The idea for the Charlemagne Prize came about in a meeting of the ‘Corona Legentium Aquensis,’ a literary society founded by Kurt Pfeiffer in 1946. The group served as a discussion forum for Aachen’s high society; it organized exhibitions and invited politicians, scientists and artists from all over Europe to give presentations in Aachen.
In a speech, Pfeiffer sketched out the situation of the Cold War, which was just beginning, and warned about the effects it would have on the young Federal Republic of Germany. Referring to the ideas of British historian Arnold J. Toynbee, he called upon all Western Europeans to take responsibility for European unity, and in particular for the peaceful resolution of political conflicts. The proposed international prize was primarily intended to win over the Western public to the idea of a united Europe. Pfeiffer’s speech essentially described all of the characteristics that would become the Charlemagne Prize—other than the date for the award ceremony, for which he initially suggested the highly symbolic 1st of May rather than Ascension Day.

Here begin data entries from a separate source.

Hf 9.767 2.84 -4.13
Hf 6.87 0.236 -3.695
Hf 11.977 0.229 -3.687
O 8.609 -0.813 -3.407
O 5.285 -3.851 -2.703
O 5.301 1.296 -2.738
O 10.405 1.361 -2.718
O 5.821 -1.342 -2.493
O 10.9 -1.305 -2.466
O 5.687 3.748 -2.425
O 2.522 0.872 -1.805
O 7.607 0.878 -1.785
O 12.71 0.881 -1.801
O 7.658 -4.283 -1.728
Hf 4.232 -0.223 -1.533
Hf 9.331 -0.199 -1.511
Hf 14.472 -0.175 -1.498
Hf 6.447 -2.829 -1.101
Hf 6.42 2.38 -1.071
O 3.06 -1.723 -0.802
O 8.166 -1.706 -0.796
O 8.154 3.464 -0.799
O 4.869 1.263 -0.115
O 9.978 1.275 -0.105
O 5.37 -1.239 0.117
O 10.467 -1.235 0.137
O 7.175 -3.433 0.838
O 7.18 1.74 0.834
O 12.285 1.746 0.816
Hf 8.907 -2.366 1.096
Hf 8.894 2.838 1.094
Hf 6.003 0.231 1.535
Hf 11.116 0.243 1.549
Cr 0.984 0.142 1.714
O 2.682 -0.856 1.828
O 7.732 -0.848 1.811
O 12.818 -0.842 1.793
O 7.727 4.334 1.819
O 9.582 -3.855 2.451
O 4.455 1.356 2.499
O 9.535 1.366 2.504
O 4.976 -1.321 2.741
O 10.023 -1.324 2.742
O 10.054 3.868 2.716
O 6.758 0.896 3.423
Hf 3.348 -0.204 3.693
Hf 8.471 -0.208 3.715
Hf 5.585 2.398 4.146
Hf 5.586 -2.79 4.155
O 7.266 -1.671 4.434
O 7.273 3.503 4.426
O 9.001 -3.785 4.965
O 4.03 1.279 5.106
O 9.115 1.277 5.108
O 4.486 -1.238 5.345
O 6.34 1.74 6.03
Hf 8.095 -2.425 6.31
Hf 8.065 2.863 6.316
Hf 5.176 0.229 6.742
O 6.882 -0.88 7.031

A periodic cell (CrHf23O48, charge +2), relaxed in HSE06:
72
Lattice="5.9776 -5.1817 -5.2301 5.9776 5.1817 -5.2301 3.3847 0 10.4407" pbc="T T T"
O 8.554 0.909 -7.093
Hf 10.202 -0.309 -6.75
Hf 7.381 2.322 -6.371
O 8.973 -1.759 -5.929
O 10.829 1.277 -5.416
O 6.215 -1.184 -5.155
O 11.317 -1.267 -5.084
O 6.283 4.43 -4.713
O 8.054 1.729 -4.43
O 7.822 -3.752 -4.334
Hf 9.8 2.745 -4.191
Hf 9.848 -2.356 -4.112
Hf 4.666 2.812 -4.066
Hf 6.88 0.203 -3.714
Hf 12 0.226 -3.744
O 8.561 -0.966 -3.406
O 5.536 -4.021 -2.898
O 10.402 1.299 -2.784
O 5.313 1.255 -2.742
O 5.76 -1.41 -2.537
O 10.935 -1.349 -2.515
O 5.733 3.734 -2.401
O 12.7 0.93 -1.893
O 7.574 -4.427 -1.82
O 7.629 0.836 -1.828
O 2.501 0.906 -1.799
Hf 14.416 -0.09 -1.573
Hf 4.208 -0.226 -1.544
Hf 9.35 -0.224 -1.549
Hf 6.449 -2.809 -1.143
Hf 6.472 2.323 -1.082
O 8.17 -1.757 -0.851
O 8.169 3.444 -0.793
O 2.996 -1.656 -0.716
O 4.85 1.248 -0.106
O 9.991 1.263 -0.144
O 5.369 -1.281 0.087
O 10.475 -1.25 0.082
O 7.199 -3.493 0.721
O 12.336 1.672 0.735
O 7.177 1.705 0.812
Hf 8.884 -2.364 1.035
Hf 8.88 2.804 1.112
Hf 5.986 0.209 1.509
Hf 11.13 0.216 1.476
Cr 1.1 0.205 1.66
O 7.685 -0.9 1.818
O 7.724 4.327 1.809
O 12.782 -0.949 1.875
O 2.414 -0.838 1.883
O 9.585 -3.843 2.376
O 4.378 1.304 2.478
O 9.589 1.317 2.463
O 4.802 -1.339 2.693
O 10.005 -1.313 2.676
O 10.007 3.863 2.843
O 6.749 0.928 3.371
Hf 8.442 -0.173 3.68
Hf 3.392 -0.211 3.786
Hf 10.617 -2.761 3.995
Hf 5.557 -2.791 4.134
Hf 5.642 2.414 4.159
O 7.197 -1.596 4.452
O 7.411 3.538 4.502
O 8.978 -3.654 4.808
O 4.072 1.272 5.074
O 9.16 1.382 5.08
O 4.472 -1.261 5.382
O 6.369 1.716 6.027
Hf 8.063 -2.399 6.227
Hf 5.186 0.208 6.749
O 6.829 -0.939 7.075

A periodic cell (CrHf23O48, charge +1, net moment 1 μB), relaxed in HSE06:
72
Lattice="5.9776 -5.1817 -5.2301 5.9776 5.1817 -5.2301 3.3847 0 10.4407" pbc="T T T"
O 8.503 0.915 -7.059
Hf 10.192 -0.252 -6.762
Hf 7.33 2.385 -6.316
O 8.976 -1.757 -5.944
O 10.831 1.273 -5.391
O 11.315 -1.261 -5.089
O 6.223 -1.211 -5.135
O 6.267 4.187 -4.911
O 8.064 1.701 -4.428
O 7.857 -3.754 -4.334
Hf 9.773 2.766 -4.174
Hf 9.833 -2.352 -4.124
Hf 4.716 2.88 -4.098
Hf 6.867 0.213 -3.711
Hf 12.014 0.219 -3.715
O 8.552 -0.962 -3.405
O 5.433 -3.959 -2.843
O 10.412 1.306 -2.764
O 5.32 1.316 -2.733
O 5.771 -1.369 -2.522
O 10.917 -1.349 -2.513
O 5.779 3.822 -2.431
O 7.577 -4.42 -1.875
O 12.727 0.908 -1.861
O 2.495 0.901 -1.797
O 7.625 0.852 -1.821
Hf 4.206 -0.211 -1.545
Hf 9.337 -0.226 -1.542
Hf 14.469 -0.141 -1.507
Hf 6.415 -2.812 -1.139
Hf 6.459 2.358 -1.094
O 8.159 -1.767 -0.856
O 3.037 -1.688 -0.759
O 8.164 3.463 -0.792
O 4.852 1.257 -0.114
O 9.986 1.259 -0.134
O 5.37 -1.276 0.091
O 10.458 -1.25 0.093
O 7.201 -3.508 0.714
O 7.175 1.716 0.8
O 12.313 1.692 0.76
Hf 8.882 -2.375 1.038
Hf 8.889 2.817 1.106
Hf 5.997 0.214 1.502
Hf 11.114 0.23 1.506
Cr 1.117 0.216 1.683
O 7.696 -0.892 1.801
O 7.728 4.31 1.829
O 2.468 -0.895 1.855
O 12.786 -0.918 1.862
O 9.582 -3.84 2.401
O 4.385 1.307 2.468
O 9.559 1.336 2.481
O 4.846 -1.343 2.698
O 10.004 -1.317 2.693
O 10.03 3.865 2.781
O 6.739 0.904 3.375
Hf 3.401 -0.232 3.746
Hf 8.446 -0.184 3.691
Hf 10.614 -2.77 4.022
Hf 5.575 -2.809 4.135
Hf 5.628 2.399 4.162
O 7.224 -1.631 4.437
O 7.354 3.515 4.464
O 9.006 -3.702 4.88
O 4.044 1.261 5.071
O 9.137 1.332 5.093
O 4.484 -1.257 5.358
O 6.362 1.734 6.02
Hf 8.064 -2.412 6.259
Hf 5.189 0.226 6.734
O 6.854 -0.9 7.05

A periodic cell (CrHf23O48, net moment 2 μB), relaxed in HSE06:
72
Lattice="5.9776 -5.1817 -5.2301 5.9776 5.1817 -5.2301 3.3847 0 10.4407" pbc="T T T"
O 8.49 0.895 -7.029
Hf 10.19 -0.239 -6.756
Hf 7.251 -2.838 -6.327
Hf 7.289 2.414 -6.296
O 8.984 -1.753 -5.975
O 10.832 1.268 -5.363
O 11.297 -1.271 -5.099
O 6.215 -1.238 -5.105
O 6.237 4.024 -5.088
O 7.919 -3.614 -4.352
O 8.043 1.718 -4.413
Hf 9.756 2.783 -4.156
Hf 9.735 -2.397 -4.121
Hf 6.856 0.219 -3.698
Hf 11.986 0.204 -3.705
O 8.553 -0.914 -3.401
O 5.408 -3.935 -2.775
O 10.4 1.317 -2.75
O 5.309 1.351 -2.724
O 5.778 -1.356 -2.497
O 10.88 -1.354 -2.506
O 5.833 3.874 -2.482
O 7.665 -4.292 -1.844
O 2.501 0.873 -1.801
O 7.613 0.871 -1.809
O 12.709 0.878 -1.84
Hf 4.214 -0.216 -1.532
Hf 9.325 -0.22 -1.526
Hf 14.467 -0.186 -1.516
Hf 6.431 -2.811 -1.112
Hf 6.439 2.378 -1.088
O 3.041 -1.705 -0.773
O 8.147 -1.724 -0.804
O 8.153 3.477 -0.794
O 4.855 1.253 -0.11
O 9.98 1.259 -0.122
O 5.356 -1.268 0.113
O 10.459 -1.252 0.117
O 7.19 -3.498 0.76
O 7.181 1.714 0.797
O 12.296 1.702 0.79
Hf 8.893 -2.377 1.076
Hf 8.898 2.814 1.095
Hf 6.005 0.217 1.512
Hf 11.114 0.22 1.535
Cr 1.073 0.214 1.73
O 7.704 -0.892 1.819
O 12.813 -0.896 1.844
O 7.71 4.296 1.82
O 2.489 -0.874 1.853
O 9.576 -3.859 2.441
O 4.422 1.307 2.485
O 9.549 1.334 2.497
O 4.864 -1.346 2.707
O 10.014 -1.343 2.731
O 10.037 3.851 2.718
O 6.747 0.886 3.396
Hf 3.389 -0.218 3.735
Hf 8.457 -0.212 3.708
Hf 5.576 -2.815 4.14
Hf 5.602 2.386 4.15
O 7.244 -1.673 4.437
O 7.294 3.5 4.439
O 8.996 -3.79 4.952
O 4.029 1.262 5.095
O 9.122 1.286 5.104
O 4.49 -1.254 5.344
O 6.354 1.73 6.018
Hf 8.069 -2.426 6.286
Hf 8.093 2.876 6.306
Hf 5.188 0.221 6.738
O 6.871 -0.892 7.04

Pfeiffer won the support of the city’s most important representatives of politics, culture, economics and academia. In the Proclamation of Christmas 1949—the prize’s foundational document—Aachen’s border location is interpreted as an obligation to mediate between peoples and to overcome “national narrow-mindedness.” By using the name of Charlemagne, the proclamation also included the idea of the Christian Occident—symbolically looking backward to the Carolingian Empire as inspiration for unity in administration, culture, religion, legislation and writing, while pointing the way toward the future with a model for the task ahead: the economic and political unification of Europe. The proclamation is thus also an artifact of its era, shaped by an anti-communist European image with strong Catholic tendencies.